Callback functions as objects


 1:   #include "async.h"
 3:   void
 4:   hello()
 5:   {
 6:     warn << "Hello, World!\n";
 7:     exit(0);
 8:   }
11:   void
12:   docallback(callback<void>::ref cb)
13:   {
14:     warn << "docallback\n";
15:     cb();
17:     // just for fun; we could have done:
18:     //
19:     // delaycb(1, 0, cb);
20:   }
22:   int
23:   main(int argc, char *argv[])
24:   {
25:     async_init();
27:     callback<void>::ref foo = wrap(hello);
28:     delaycb(1, 0, wrap(docallback, foo));
29:     amain();
30:   }

Line 27 and 28 could be combined in the more straightforward call:

27:     delaycb(1, 0, wrap(docallback, wrap(hello)));
but we wrote it the way we did to better explain what is going on.

The interesting bit is on line 27. The result of the call to wrap(hello) is of type callback<void>::ref. The < and > means we're dealing with C++ templates. Don't get nervous. The void between the < and > brackets is to indicate that the callback function (hello in this case) returns void. (The ::ref thingy refers to the the ref member of the callback class. Forget it.) Delaycb only accepts callbacks of type callback<void>::ref. But we'll see examples of more complicated callback objects later.
☆ ☆ ☆ ☆ ☆ ☆ ☆
List the names of all the functions defined in the numbered code of the passage on callback functions as objects, in the order they appear.

* Dataset excerpt:
☆ ☆ ☆ ☆ ☆ ☆ ☆
"as above"}, {"step": "CN* → C* + N*", "times": "4", "values": "as above"}, {"step": "CH* → C* + H*", "times": "4", "rev-vdW-DF2": [-0.01, 1.11, 2.3, 4.2, 5.5], "r²SCAN+rVV10": [-0.03, 1.18, 1.5, 3.5, 4.9], "optB88-vdW": [0.04, 1.17, 1.6, 3.6, 5.0], "RPBE": [0.16, 1.24, 0.9, 3.0, 4.5], "bonds_at_the_saddle": "C–H 1.53 Å", "log10_prefactor": 13.9}, {"step": "2 H* → H2*, with no saddle by assumption", "times": "12", "note": "Many starts of H2* fell apart as they relaxed on the learned potential PET-MAD, so the simulation lets it split and rejoin with no saddle, beside any path that has one. DFT didn't test that.", "reaction_energy_eV": {"rev-vdW-DF2": 1.01, "r²SCAN+rVV10": 1.13, "optB88-vdW": 0.99, "RPBE": 0.95}}, {"step": "H2* → H2(g)", "times": "12", "rev-vdW-DF2": [0.4, 0.4, 10.5, 11.1, 11.6], "r²SCAN+rVV10": [0.49, 0.49, 9.5, 10.3, 10.9], "optB88-vdW": [0.35, 0.35, 11.0, 11.6, 11.9], "RPBE": [0.21, 0.21, 12.6, 12.8, 13.0], "log10_prefactor": 14.7}, {"step": "Mo* → Mo(s)", "values": "as above"}]}, "by_thermodynamics": {"about": "Each reactant's most favourable overall reaction by itself or with the film, whatever its rate, among the calculated solids and this network's gases, by rev-vdW-DF2's free energy at 300 °C.", "Mo(N(CH3)2)4": {"reaction": "23 Mo(s) + Mo(N(CH3)2)4(g) → 8 Mo2C(s) + 4 Mo2N(s) + 12 H2(g)", "electronic energy, and free energy at 200, 300 and 400 °C with each gas at 1 bar, in eV": {"rev-vdW-DF2": [-6.61, -15.47, -16.73, -18.03], "r²SCAN+rVV10": [-4.98, -13.84, -15.09, -16.4], "optB88-vdW": [-6.14, -14.99, -16.25, -17.55], "RPBE": [-2.38, -11.24, -12.49, -13.79]}, "agreement": "The functionals agree on the sign at 300 °C, where they differ by up to 4.24 eV, or 28% of its mean size."}, "B2H6": {"reaction": "2 Mo(s) + B2H6(g) → 2 MoB(s) + 3 H2(g)", "electronic energy, and free energy at 200, 300 and 400 °C with each gas at 1 bar, in eV": {"rev-vdW-DF2": [-2.15, -3.48, -3.68, -3.89], "r²SCAN+rVV10": [-2.09, -3.41, -3.61, -3.82], "optB88-vdW": [-1.77, -3.1, -3.3, -3.51], "RPBE": [-1.76, -3.09, -3.29, -3.5]}, "agreement": "The functionals agree on the sign at 300 °C, where they differ by up to 0.39 eV, or 11% of its mean size."}}, "decomposition_in_the_gas": {"method": "Single points in Gaussian bases in our DFT code, on PBE0-D3(BJ) structures, for the single steps that a search with the learned potential OrbMol-v2 found likeliest. Saddles have transition-state theory's rates, and bonds that break without one a ceiling, from rejoining at every collision. The rates are for 10 Pa of the vapour in 100 Pa of N2, and are forward ones alone, so less is lost where the products rejoin. Surfaces, chains and routes of several steps aren't counted, and can be far faster. Against 5 measured rates of silanes' and aluminium alkyls' eliminations at high pressure, the rates were off by a mean factor of 18.1 in ωB97M-V, 19.8 in PBE0-D3(BJ) and 86.0 in r²SCAN-D4. As free-energy barriers, in ωB97M-V, 8 differences between them of over 0.2 eV (0.68 on average) were 29% off, and 100% had the right sign. So ωB97M-V missed our pass mark (tenfold, with differences under 50% off and 85% right in sign). No transition metal's rate was checked, nor the slowing at low pressure. These rates aren't in the simulation.", "Mo(N(CH3)2)4": {"fastest_at_400_°C": "Mo(N(CH3)2)4 → Mo(N(CH3)2)3(CH3N) + CH3", "log10 of a ceiling on the calculated channels' forward rate per second at 200, 300 and 400 °C": {"ωB97M-V": [-1.0, 2.5, 5.1], "PBE0-D3(BJ)": [0.7, 4.1, 6.2], "r²SCAN-D4": [4.8, 6.6, 6.8], "ωB97M(2)": [0.7, 4.1, 6.2]}}, "B2H6": {"fastest_at_400_°C": "BH3 → BH + H2", "doubts": ["These are the rates of the route through single BH3 alone, and neither the vapour's rate nor a ceiling on it: at 300 °C it's mostly oligomers, which may decompose far faster by themselves.", "The splitting of B2H6 isn't counted as decomposition. In ωB97M-V, under 0.1% of the formula units in 10 Pa are single BH3 at 100 °C, and 12.3% at 400 °C. The total lacks their reactions with each other, and the oligomers' own channels."], "log10 of the calculated channels' forward rate per second at 200, 300 and 400 °C": {"ωB97M-V": [-31.9, -23.5, -17.6], "PBE0-D3(BJ)": [-34.6, -25.7, -19.4], "r²SCAN-D4": [-33.9, -25.1, -19.0], "ωB97M(2)": [-32.9, -24.3, -18.2], "CCSD(T)": [-30.6, -22.4, -16.6]}}}}, "simulated_growth": {"about": "Simulated every 25 °C. Growth is the metal's atoms a nm² in the last cycle, and counts from 0.15. It's unlimited, as in chemical vapour deposition, if it's over 30 or if a dose of the precursor by itself still deposits over a quarter as much after 200 to 1,600 s of it, on the shared steps, which lack any traps that this cycle's add. That deposit may then still be changing, by tenfold or more. What one reactant deposits otherwise is named at about that share, and etching is a net loss of the metal. Such rates assume an endless supply of gas. Self-limited growth needn't be saturated, since the cycle may clear the residues that stop a reactant by itself: in one such cycle, a tenfold dose of Al(CH3)3 gave 2 to 7 times as much Al at 300 to 500 °C. A window is where growth is self-limited, the metal's share of the deposit is within 9 at.% of the film's, the precursor doesn't go on depositing with its residues, and no foreign solid is named. One is named only if it's favoured at the end of every dose (in unlimited growth, of the precursor's), among the elements and the incomplete set of compounds, nearly all binary, that were calculated. The face also has to hold over one atom a nm² of each of its foreign elements, even if only in whole ligands, so a solid may be favoured within a window too. Of several, the one that gains most for each of its atoms is named, though another may be more stable. That test can rest on a trace of adatoms, whose chemical potential is numerically unsure by 0.3 eV or more, and which may be far too few for that solid to grow. All four functionals put every checked deposition from a halide, a carbonyl or RuO4 too far uphill, by about half of its enthalpy's mean size, so a lack of growth, or etching, may be false even where they agree.", "doubt": "The precursor's carbon has no sink in the model's main runs, so any that stays shuts the face, and limits the growth by assumption. A lack of deposition by the precursor alone, or a window's upper end, is therefore no sign that it's stable. In the other limit, if its carbon can also become graphite with no barrier, which may be too easy, the precursor alone first goes on depositing at 525 °C in rev-vdW-DF2. Only bare C atoms and chains become graphite, so any other fragments can jam the face, and delay that by over 100 K. Near or below the simulated amounts of C*, DFT's layers rebuild the face or react, so their saturation is unsure, and a real face may go on reacting.", "rev-vdW-DF2": {"outcomes": {"50 °C": "no growth of Mo, with solid MoB2 favoured", "75 to 100 °C": "no growth of Mo, with solid BN favoured", "125 to 650 °C": "no growth of Mo, with solid B favoured"}, "°C": [100, 150, 200, 250, 300, 350, 400], "Mo in a cycle": [0, 0, 0, 0, 0, 0, 0], "Mo from the precursor alone, with no sink for its carbon": [0, 0, 0, 0, 0, 0, 0], "Mo from the precursor alone, if its residues can form solids, and its carbon graphite, with no barrier": [0.0065, 0, 0, 0, 0, 0, 0], "still_changing_in_the_last_cycle": "50 and 100 °C", "C left in broken ligands by its first dose": [9.6, 9.5, 8.9, 8.8, 8.7, 8.5, 8.3], "at_400_°C_where_the_cycles_give_no_growth": {"left_on_each_nm2": {"B*": 24, "C*": 7.9, "N*": 3.0, "CN*": 0.057}, "most_limiting_step": "Mo(N(CH3)2)4* → Mo(CH3NCH2)(N(CH3)2)3* + H*, in the dose and purge of Mo(N(CH3)2)4. Its barrier on the bare face is 0.39 eV. Made ten times faster both ways, it raises the growth a few cycles later from 1.3e-07 to 1.3e-06, the most of 19 tried that pile up no residue. Over the last 20 of 200 more cycles the mean growth is 0.00049 with that haste, and 0.00032 without."}}, "r²SCAN+rVV10": {"outcomes": {"50 °C": "no growth of Mo, with solid MoB2 favoured", "75 to 125 °C": "no growth of Mo, with solid BN favoured", "150 to 650 °C": "no growth of Mo, with solid B favoured"}, "°C": [100, 150, 200, 250, 300, 350, 400], "Mo in a cycle": [0, 0, 0, 0, 0, 0, 0], "Mo from the precursor alone, with no sink for its carbon": [0, 0, 0, 0, 0, 0, 0], "Mo from the precursor alone, if its residues can form solids, and its carbon graphite, with no barrier": [0, 0, 0, 0, 0, 0, 0], "still_changing_in_the_last_cycle": "50 °C", "C left in broken ligands by its first dose": [8.2, 11, 9.1, 8.8, 8.8, 8.7, 8.6], "at_400_°C_where_the_cycles_give_no_growth": {"left_on_each_nm2": {"B*": 24, "C*": 7.7, "N*": 3.4, "CN*": 0.31}}}, "optB88-vdW": {"outcomes": {"50 to 100 °C": "no growth of Mo, with solid BN favoured", "125 to 650 °C": "no growth of Mo, with solid B favoured"}, "°C": [100, 150, 200, 250, 300, 350, 400], "Mo in a cycle": [0, 0, 0, 0, 0, 0, 0], "Mo from the precursor alone, with no sink for its carbon": [0, 0, 0, 0, 0, 0, 0], "Mo from the precursor alone, if its residues can form solids, and its carbon graphite, with no barrier": [0.019, 0, 0, 0, 0, 0, 0], "C left in broken ligands by its first dose": [10, 9.2, 8.8, 8.8, 8.7, 8.4, 8.1], "at_400_°C_where_the_cycles_give_no_growth": {"left_on_each_nm2": {"B*": 24, "C*": 7.7, "N*": 3.0}}}, "RPBE": {"outcomes": {"50 to 125 °C": "no growth of Mo, with solid MoB2 favoured", "150 to 650 °C": "no growth of Mo, with solid B favoured"}, "°C": [100, 150, 200, 250, 300, 350, 400], "Mo in a cycle": [0, 0, 0, 0, 0, 0, 0], "Mo from the precursor alone, with no sink for its carbon": [0, 0, 0, 0, 0, 0, 0], "Mo from the precursor alone, if its residues can form solids, and its carbon graphite, with no barrier": [0, 0, 0, 0, 0, 0, 0], "C left in broken ligands by its first dose": [2.9, 2.4, 2.4, 2.4, 1.9, 1.4, 1.1], "at_400_°C_where_the_cycles_give_no_growth": {"left_on_each_nm2": {"B*": 24, "C*": 2.4, "N*": 1.2}, "most_limiting_step": "The face is still slowly filling with C and N, of which the doses remove less than they bring."}}, "rev-vdW-DF2, if every adsorbate crowds every other": {"50 to 75 °C": "no growth of Mo, with solid MoB2 favoured", "100 to 125 °C": "no growth of Mo, with solid MoB favoured", "150 to 650 °C": "no growth of Mo, with solid C favoured"}}, "one_simulated_cycle": {"about": "Cycle 20 of rev-vdW-DF2's simulation at 400 °C, on each nm². Only the largest amounts are given.", "doses": [{"dose": "Mo(N(CH3)2)4", "gases_given_off_less_taken_up": {}, "left_after_its_purge": {"B*": 24, "C*": 7.9, "N*": 3.0, "CN*": 0.058}}, {"dose": "B2H6", "gases_given_off_less_taken_up": {"N2(g)": 0.0068}, "left_after_its_purge": {"B*": 24, "C*": 7.9, "N*": 3.0, "CN*": 0.057}}]}, "simulated_window_up_to_400_°C": {"rev-vdW-DF2": "none", "r²SCAN+rVV10": "none", "optB88-vdW": "none", "RPBE": "none", "agreement": "No functional has one.", "rev-vdW-DF2, if every adsorbate crowds every other": "none"}}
☆ ☆ ☆ ☆ ☆ ☆ ☆
* Written answer: hello, docallback, main